I’m not sure when it happened exactly, I’m assuming it predates divorce. This group of people becoming the scapegoat, the drain on society, the reason why your tax dollars are ill spent. People seem to hate single moms. PS I just put links willy nilly about single mom hate in this intro … single moms also never link properly. They do this intentionally to ruin your lives.


There is this thought process that justifies it. The woman, and the woman alone, made a bad life choice. And the child is always an “accident.” But wait, I was engaged and my daughter was planned. I saved money, I have a post-secondary education. I did all the “right” things. But right things aren’t enough. Savings are spent on family court custody cases, relationships don’t come with a guarantee, you need daycare to go to work and your wages are spent daycare fees.

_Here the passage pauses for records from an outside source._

Task: estimate the HSE06 hybrid DFT result for YBi3O4Se2 (Amm2, #38) (-0.5% equibiaxial strain in (001)).
Answer: calculated smallest direct gap 2.596 eV

Task: estimate the HSE06+D3 result for Al2PbBr6 (R3) (on the lattice of Ga2PbBr6).
Answer: calculated smallest direct gap 3.471 eV

Q: What does HSE06 hybrid DFT give for YAgSe2 (P3m1, #156)?
A: The calculated smallest direct gap is 2.665 eV.

Q: What does BLYP give for Na2Pd3O4 (Immm, #71) ([001] axis strained uniaxially by +1%)?
A: The calculated smallest direct gap is 0.202 eV.

Q: What does GW (G0W0 from r2SCAN) give for Sr2PtSe (R-3m)?
A: The calculated smallest direct gap is 2.027 eV.

Task: estimate the evGW0@r2SCAN result for RbPbTlBr6 (P312) (-0.75% biaxial strain in the (11-20) plane).
Answer: calculated smallest direct gap 3.949 eV

Task: estimate the DFT (PBEsol) result for Ca2CdO3 (Immm, #71).
Answer: calculated smallest direct gap 1.026 eV

Task: estimate the r2SCAN meta-GGA result for CaZn2PI3 (Pm, #6).
Answer: calculated smallest direct gap 2.782 eV

Experiment gives unstrained SnS2 (CdI2 type, P-3m1) a smallest direct gap of 2.88 eV (single crystal, forbidden direct transitions, optical absorption).
Q: What does GW (G0W0 from PBE) give for 4H-SnS2 (+4.5% equibiaxial strain in (0001))?
A: The calculated smallest direct gap is 1.554 eV.

Task: estimate the DFT (PBEsol) result for Y2ScInN4 (Cmmm, #65) (-2.4% equibiaxial strain in (001)).
Answer: calculated smallest direct gap 0.671 eV

Task: estimate the evGW0@r2SCAN result for Na3In2GaO6 (P-31m) (+2% uniaxial strain along [0001]).
Answer: calculated smallest direct gap 4.155 eV

Q: What does HSE06 hybrid DFT give for Hf2TiSiC4 (P3m1)?
A: The calculated smallest direct gap is 1.811 eV and the hole mass (harmonic mean over directions) is 4.782 m_e.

Crystal & Symmetry & Case & Theory & Remark & Formation energy [eV per atom] & observed \\
\hline
Mg₃Pb₃S₂Se₄ & P3̄m1, no. 164 & - & r2SCAN & - & -1.0 & - \\
TiCr5In2 & P-4m2 & - & OFR2 & - & 0.3 & - \\
Sc₆SeTe₈ & P3m1, no. 156 & - & LDA & doubtful: it includes the strain energy of another functional's geometry & -1.3 & - \\
LiGaMn2O6 & R3 & spins ferromagnetic & r2SCAN & - & -2.1 & - \\
MgLi5Mn3Ni3 & Imm2 & - & PBEsol & - & 0.3 & - \\
BaMnO₈S₂ & R3̄, no. 148 & - & PBEsol & - & -1.9 & - \\
NbNi₇ & Fm3̄m, no. 225 & - & OFR2 & doubtful: it includes the strain energy of another functional's geometry & -0.1 & - \\
Fe₄IrTi & F4̄3m, no. 216 & - & HSE06 & doubtful: it includes the strain energy of another functional's geometry & -0.1 & - \\
InGaAl2Sb4 & R3m & - & PBEsol & - & -0.1 & - \\
C₇H₈N₄S & P2₁, no. 4 & - & r2SCAN+rVV10 & doubtful: it includes the strain energy of another functional's geometry & -0.1 & - \\
TaN & P-62m & - & TPSS & - & -1.2 & TaN (phase not stated): formation enthalpy -58.2 kcal/mol, or -1.26 eV/atom (298 K) \\
Pb3SnS3Te & Amm2 & - & r2SCAN & - & -0.5 & - \\
AlInO₄Zn & R3m, no. 160 & - & MACE-MPA-0+D3(BJ) (machine-learned potential) & - & -2.2 & - \\
Cd₅Se₃Te₃Zn & P3m1, no. 156 & - & r2SCAN & - & -0.6 & - \\
In₂N₇Sc₂Y₃ & I4/mmm, no. 139 & - & PBEsol & - & -1.3 & - \\
mercury telluride (HgTe) & P6₃/mmc, no. 194 & - & RPA@r2SCAN & doubtful: it includes the strain energy of another functional's geometry & 0.0 & HgTe (F-43m): formation enthalpy -33.9 kJ/mol, or -0.176 eV/atom (298 K) \\
GeO₈Ti₂Zr & Cm, no. 8 & - & MACE-MPA-0+D3(BJ) (machine-learned potential) & - & -2.9 & - \\
Nb₅W₄ & P3̄m1, no. 164 & - & PET-OMat-S (machine-learned potential) & - & 0.0 & - \\
C₂HfSiZr₃ & Cmcm, no. 63 & - & r2SCAN+SOC & doubtful: it includes the strain energy of another functional's geometry & -0.9 & - \\
Al₅Co₄W & P4/mmm, no. 123 & - & HSE06 & doubtful: the cells may be in different spin or electronic states, so their differences needn't come from the stated change & -0.4 & - \\
CdCu₂SnTe₄ & Ama2, no. 40 & - & PBEsol & - & -0.2 & - \\
V2Ru & P-3m1 & - & SevenNet-l3i5 (machine-learned potential) & - & -0.3 & - \\
PtPdNi6Si4 & Pm & - & BEEF-vdW & doubtful: it includes the strain energy of another functional's geometry & -0.5 & - \\
Cd₅Mg₂S₅Se₂ & Cm, no. 8 & - & PET-OMat-S (machine-learned potential) & - & -0.8 & - \\
RbAu2As & Cmcm & - & r2SCAN & - & -0.4 & - \\
Ru₃Ti₂Y & P4/mmm, no. 123 & - & r2SCAN & - & -0.6 & - \\
AlCuHg₂Se₄ & Cm, no. 8 & - & LDA & doubtful: it includes the strain energy of another functional's geometry & -0.3 & - \\
ordered Tl₂Cd₀.₅Hg₀.₅SiS₄ & P4̄2m, no. 111 & - & LDA & doubtful: it includes the strain energy of another functional's geometry & -0.5 & - \\
ordered Mo₀.₂₅W₀.₇₅Te₂ & Cc, no. 9 & - & HSE06+D3(BJ) & doubtful: it includes the strain energy of another functional's geometry & -0.2 & - \\
TlCu7O4 & C2/m & - & SevenNet-l3i5 (machine-learned potential) & doubtful: it relaxed to a cell whose proportions differ from the given one's by over 8% & -0.5 & - \\
AsRhSr & P2₁3, no. 198 & - & WC & - & -0.9 & - \\
SnSe2 & Pa-3 & - & SG4 & doubtful: it includes the strain energy of another functional's geometry & -0.2 & SnSe2 (P-3m1): formation enthalpy -124.7 kJ/mol (298 K) \\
Task: estimate the hybrid DFT (HSE06) result for C5H11F3N2 (space group P-1).
Answer: computed band-gap energy 5.89 eV

Task: estimate the DFT (r2SCAN) result for YTiZn2 (space group P4/mmm).
Answer: avg. spin mag. moment per Ti (own + induced) 1.07 μB

Q: What does DFT (r2SCAN) give for La4YMg5 (space group P4/mmm)?
A: The N_5d(E<sub>F</sub>) of La in states/(eV·La atom) is 1.58, the N_4f(E<sub>F</sub>) of La in states/(eV·La atom) is 0.11 and the N_4d(E<sub>F</sub>) of Y in states/(eV·Y atom) is 1.52.

Q: What does r2SCAN+U give for HTB-iron(III) fluoride (space group #63)?
A: The magnetization M is 0.00 μB/atom.

Q: What does r2SCAN+U give for MnGeO<sub>4</sub> (space group #65)?
A: The dE_g/dP is 31.1 meV/GPa, the computed dE_g/d ln V is -7.72 eV, the computed logarithmic volume derivative of the minimum direct bandgap is -7.72 eV, the fractional change in magnetic moment per fractional change in volume is 0.45 and the inverse volume compressibility is 248 GPa.

Task: estimate the DFT (r2SCAN) result for Pu<sub>2</sub>TcAu (space group #123).
Answer: interband part of Im ε(ω) at a photon energy of 3 eV 17 and interband part of Im ε(ω) at a photon energy of 5 eV 8.3

Task: estimate the DFT (r2SCAN) result for GaHf<sub>4</sub>S<sub>8</sub> (space group #166).
Answer: mean atoms-in-molecules (AIM) basin volume for Ga 21.9 Å3, mean atoms-in-molecules (AIM) basin volume for Hf 12.3 Å3 and mean atoms-in-molecules (AIM) basin volume for S 29.6 Å3

Task: estimate the DFT (r2SCAN) result for RuIr<sub>2</sub>Cu (space group #123).
Answer: NN Ir–Cu separation 2.64 Å and NN Ru–Ir separation 2.66 Å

DFT results

cubic ZrPtSn (No. 216) was studied in TASK, where its calculated smallest vertical gap minus fundamental gap at the TASK level equals 0.93 eV.

Within TASK, tetragonal Zn(NH2)F (No. 107) is found to have a calculated smallest vertical gap minus fundamental gap at the TASK level of 0.67 eV.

Simulation summary

Compound; Space group; Functional; Cell volume per atom [Å3/atom]; expt.
monoclinic Sr₂Bi₂O₂Se₃; C2/m; MACE-MPA-0 (machine-learned potential); 25.5; Sr2Bi2O2Se3 (P21/c): volume 24.33 Å³/atom (295 K, diffraction)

In5P2AsSb2 in Cm, neutral In vacancy (next to 2 As and 2 P), 30-atom cell, from the pure elements / r²SCAN+SOC (remark: doubtful: it includes the strain energy of another functional's geometry) / defect formation energy: 3.93 eV
Sr2Sb2Te in I4/mmm, (101) surface, 12.5 Å film / hybrid DFT (HSE06) / theoretical smallest direct gap: 0.325 eV
TiHfSi in Pnma, No. 62 / TPSS / density of states within about 0.4 eV of the Fermi level: 0.926 states/eV per atom
Hf3Ba2O8 in C2/m, No. 12 / DFT-PBEsol / shear modulus (Hill average): 43.01 GPa / Young's modulus (Hill average): 114.6 GPa / Poisson's ratio (Hill average): 0.332 / longitudinal speed of sound in a polycrystal: 4.782 km/s / transverse speed of sound in a polycrystal: 2.396 km/s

You can either be a “deadbeat” stay at home mom in a pajamas uniform , or a “selfish neglectful” working mom.  In one instance you are financially screwed, the other you are unavailable when the school calls you saying your kiddo is sick and needs to go home.

And no matter what, no matter the arrangement with your child’s other parent, no matter your feelings (even good ones) toward each other, as a single mom you are damaging your child by keeping a male influence out of their life. Fact. Also, let us reiterate the fact that all single moms are stealing our hard earned tax money. All the time they are!

There are a lot of assumptions made about single mothers, and they all seem to be socially acceptable.

Except for in movies. In movies, single moms are adorably frazzled and win it all despite her apparent underdog status.

And then there are the supposed perks; like the “weekends away” from your children. I would trade those for the emotional and – yes – financial support of a partner. I would trade them to fill that pillow beside me in bed. To have some effing human contact.

The pains of parenthood are not reserved for single mothers, of course not. But geeze louise, people need to fuck right off with their pre-determined images of single-motherhood.

I guess the answer is don’t have children- even if you have that picture perfect family. Because separation and divorce are pretty common. And never let birth control fail. Oh, but also, if you can’t afford to raise a child, or are unable to for non-financial reasons, you can’t have an abortion either.

I am very proud of where I am, and how my daughter is raised. I guess I just wanted to say, mind your own fucking business. My kid rocks. And so do I. We are this awesome rocking mini family of rocking perfection.